Nice try. First, keep in mind that being ambidextrous in Rêve only allows you to use either hand for primary weapons (so you can fight effectively with, say, a sword and shield in either hand, assuming you have those skills). It does not allow you to attack with two weapons or gain extra attacks in a round.
The Rêve game system does allow extra attacks under certain circumstances (as in the case of speed particulars, see Journeyers, Chapter 6), but tends to limit combat maneuvers to within plausible limits. With respect to the specific question, any eligible attack may either be parried or dodged. If you elect one defense, and it fails, you cannot then attempt a second defense; just suck it up and take the damage.
Which raises an important tactical point.
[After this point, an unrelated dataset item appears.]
{"formula": "c-[C(C(CH₂)(CH₃))CHCHC(CH₃)(O)CHCH]* + O* → c-[C(C(CH)(CH₃))CHCHC(CH₃)(O)CHCH]* + OH* on Ru(101̄1)", "xc": "optB88-vdW//rev-vdW-DF2", "remark": "not checked against measurements", "reaction energy with each species adsorbed separately [eV]": 0.61}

If a defender uses all of his or her actions defensively (i.e., a first parry with one weapon, then another parry with a main gauche or shield, and a dodge), four assailants will defeat a lone defender, as the fourth attacker will essentially get a free shot. A very skilled combatant may fairly frequently roll enough particular successes to get extra defenses by claiming speed particulars (again, see Chapter 6 in Journeyers) but statistically these will not generally be enough to save him. In short, an unruly gang of common thugs can bring your glorious character down. Four on one odds are not good, no matter how great a swordsman you are.